Labour had reached just under two thirds of voters (63%) and the Lib Dems less than a quarter (24%). This confirms what many activists on the ground have been saying – and the warnings by political commentators, such as Channel 4 News’s Michael Crick, ahead of the Clacton and Heywood polls – that Labour has given up on Rochester and Strood.

This is in a seat where Labour took 28% of the vote at the 2010 general election. Boundary changes rearranged the area before the 2010 vote – until then, the former Medway parliamentary seat had been held by Labour since 1997.

The second point is about a significant switching of Labour voters to UKIP. The Ashcroft poll suggest 40% of those who voted Labour in 2010 are now backing UKIP. For comparison, 44% of 2010 Tories have followed Mark Reckless to UKIP.

This highlights the danger if Labour does not fight UKIP and present a genuine alternative to voters who are angry after five years of Tory-Lib Dem government – it will lose its own supporters to the far right racists.

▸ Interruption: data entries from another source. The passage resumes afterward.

First-principles data

RuAgP (F-43m) | r²SCAN | volume 15 Å³ per atom
Ba4Zn6TlGaSn8 (I-42m) | r2SCAN+SOC (remark: doubtful: it includes the strain energy of another functional's geometry) | energy of formation -0.4 eV per atom
ScPt2Sn (Cmcm) | r²SCAN | volume 19 Å³ per atom [observed: ScPt2Sn (Fm-3m): volume 17.28 Å³/atom (diffraction)]
Co2Pt3Ni3 (Cm) | PBEsol | volume 12 Å³ per atom
BaCeGe2 (Cmcm) | PET-OMat-S (machine-learned potential) | volume 30 Å³ per atom
CsMg2Cu2As3 (Pmmm) | PBEsol | density of states within about 0.2 eV of the Fermi level 0.452 states/eV per atom
TlAlPo2 (I4/mcm) | rSCAN | hole mass (harmonic mean over directions) 0.492 m_e
beta-berlinite (aluminum orthophosphate) | r²SCAN | volume 14 Å³ per atom [observed: AlPO4 (P3121): volume 12.86 Å³/atom (diffraction)]
Mg2SnS4 (I-42m) | SG4 | energy of formation -0.9 eV per atom
NbW2Se2Te4 (P3m1) | r2SCAN+rVV10 | density of states within about 0.2 eV of the Fermi level 0.448 states/eV per atom
Li5Ge (R32) | r²SCAN (remark: doubtful: the cell is unstable against strain in DFT) | elastic constant C11 28.46 GPa | elastic constant C12 41.39 GPa | elastic constant C13 5.56 GPa | elastic constant C33 72.61 GPa | elastic constant C44 9.38 GPa
Pd6CuAu (P2/m), on the lattice of Ni6CuAu | r²SCAN | density of states within about 0.2 eV of the Fermi level 1.055 states/eV per atom
Ca4NiAu3 (Pmm2), on the lattice of Ca4NiCu3 | r²SCAN | density of states within about 0.2 eV of the Fermi level 0.428 states/eV per atom
Nb8Ti (I4/mmm), -3.6% biaxial strain in the (100) plane | HSE06 | calculated band gap 0.0 eV
In2Al2P3Sb (R3m), -3% biaxial strain in the (11-20) plane | PBEsol | calculated band gap 0.0 eV
chalcopyrite magnesium silicon diphosphide, +1% uniaxial strain along [100] | PET-OMAD-S (machine-learned potential) | energy relative to the unstrained cell 0.473 meV/atom | uniaxial stress, positive in tension 0.701 GPa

Computed values

With HSE06 on r2SCAN geometries, we obtain for an O atom (bonded to 2 In and 1 Zn at 2.01 to 2.11 Å) in amorphous InGaZnO4 of low density (5.53 g/cm³) (defect-free, quenched sample 8) (remark: such values missed their lab check; a learned potential made the glass) a quadrupole coupling C_Q of ¹⁷O of 5.33 MHz.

According to GGA-PBEsol, rock-salt InAs (at 1 GPa) has a D(E) averaged from about 0.2 eV below to about 0.2 eV above E_F of 0.559 states/eV per atom and a mean Fermi velocity ⟨v_F⟩ of 8.544 10⁵ m/s.

At the GGA-PBEsol level, Hf2Sn [I4/mmm] (+3% biaxial strain in the (001) plane, other dimensions held) (remark: doubtful: the average over energy may be far from the value at the Fermi level itself, and can even change the other way) shows a D(E) averaged from about 0.2 eV below to about 0.2 eV above E_F of 0.536 states/eV per atom.

According to GGA-PBEsol, Co2VTa [P21/m] (at 12 GPa) has a D(E) averaged from about 0.2 eV below to about 0.2 eV above E_F of 0.851 states/eV per atom.

According to v2-sregTM, RhFe3 [Fm-3m] has a D(E) averaged from about 0.2 eV below to about 0.2 eV above E_F of 0.477 states/eV per atom, a mean Fermi velocity ⟨v_F⟩ of 3.454 10⁵ m/s, a near-E_F spin polarization of -15.58 % and a largest single-site spin moment (m_max) of 2.868 μB.

At the LDA level, CdAu3 [I4/mmm] (+2% uniaxial strain along [110], other dimensions held) shows a D(E) averaged from about 0.2 eV below to about 0.2 eV above E_F of 0.300 states/eV per atom, a mean Fermi velocity ⟨v_F⟩ of 12.79 10⁵ m/s, a ΔE vs. the undeformed cell of 4.291 meV/atom and an axial stress under uniaxial loading (tensile positive) of 3.970 GPa.

According to BLYP, GaAu3Mg4 [R-3m] has a D(E) averaged from about 0.2 eV below to about 0.2 eV above E_F of 0.301 states/eV per atom.

At the r²SCAN level, phi-In2Ag (+1.5% uniaxial strain along [001]) shows a D(E) averaged from about 0.2 eV below to about 0.2 eV above E_F of 0.374 states/eV per atom.

At the optB86b-vdW level, Ni5Zn [Cmmm] (+3% uniaxial strain along [100]) shows a D(E) averaged from about 0.2 eV below to about 0.2 eV above E_F of 1.248 states/eV per atom, a near-E_F spin polarization of -58.95 % and a largest single-site spin moment (m_max) of 0.419 μB.

According to r²SCAN, Bi3Hg4K [P4/mmm] has a D(E) averaged from about 0.2 eV below to about 0.2 eV above E_F of 0.374 states/eV per atom.

According to WC, Ni2CoMoSi5 [Imm2] has a D(E) averaged from about 0.2 eV below to about 0.2 eV above E_F of 0.550 states/eV per atom.

According to optB88-vdW, Ti2HfTe6 [P-31m] (+2.4% biaxial strain in the (0001) plane) (remark: doubtful: the average over energy may be far from the value at the Fermi level itself, and can even change the other way) has a D(E) averaged from about 0.2 eV below to about 0.2 eV above E_F of 0.504 states/eV per atom.

At the r2SCAN-L level, Co7Ti3 [C2/m] shows a D(E) averaged from about 0.2 eV below to about 0.2 eV above E_F of 0.997 states/eV per atom.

Calculated properties

LaGaP (No. 12)
functional: r²SCAN+rVV10
unscreened Drude plasma energy: 4.60 eV
lowest bare plasma energy over all polarisations: 2.64 eV
first (lowest) plasmon energy: 13.39 eV
absorptance averaged over the solar spectrum in the opaque limit: 49 %
daylight transmittance of a 10 nm film: 54 %
width of the hyperbolic frequency range: 0.41 eV

Sc2NiIr3 (No. 166)
functional: r2SCAN meta-GGA
electronic density of states at the Fermi level N(EF): 0.74 per eV per atom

Though Mark Reckless looks set to be returned to parliament next Thursday, the evidence is that he can expect a battle next May. Of those naming a party, 36% of Rochester voters said they would probably vote Conservative at the general election, 35% UKIP and 21% Labour.

Just under three quarters (72%) of UKIP by-election voters said they would stay with their party next year, with 11% saying they would switch to the Tories and a further 11% saying they did not know what they would do.

While Ed Miliband and Labour have been under fire in the media for the past two weeks, the next few are going to be just as hard for David Cameron and the Conservatives. Ministers have privately warned the press that the party will face a crisis if it is unable to halt UKIP’s momentum by defeating Mark Reckless.

One minister told the BBC:

Just as night follows day, if UKIP wins in Rochester, there will be further defections.

This is what UKIP hopes for as it looks towards May. This is a very grim prospect.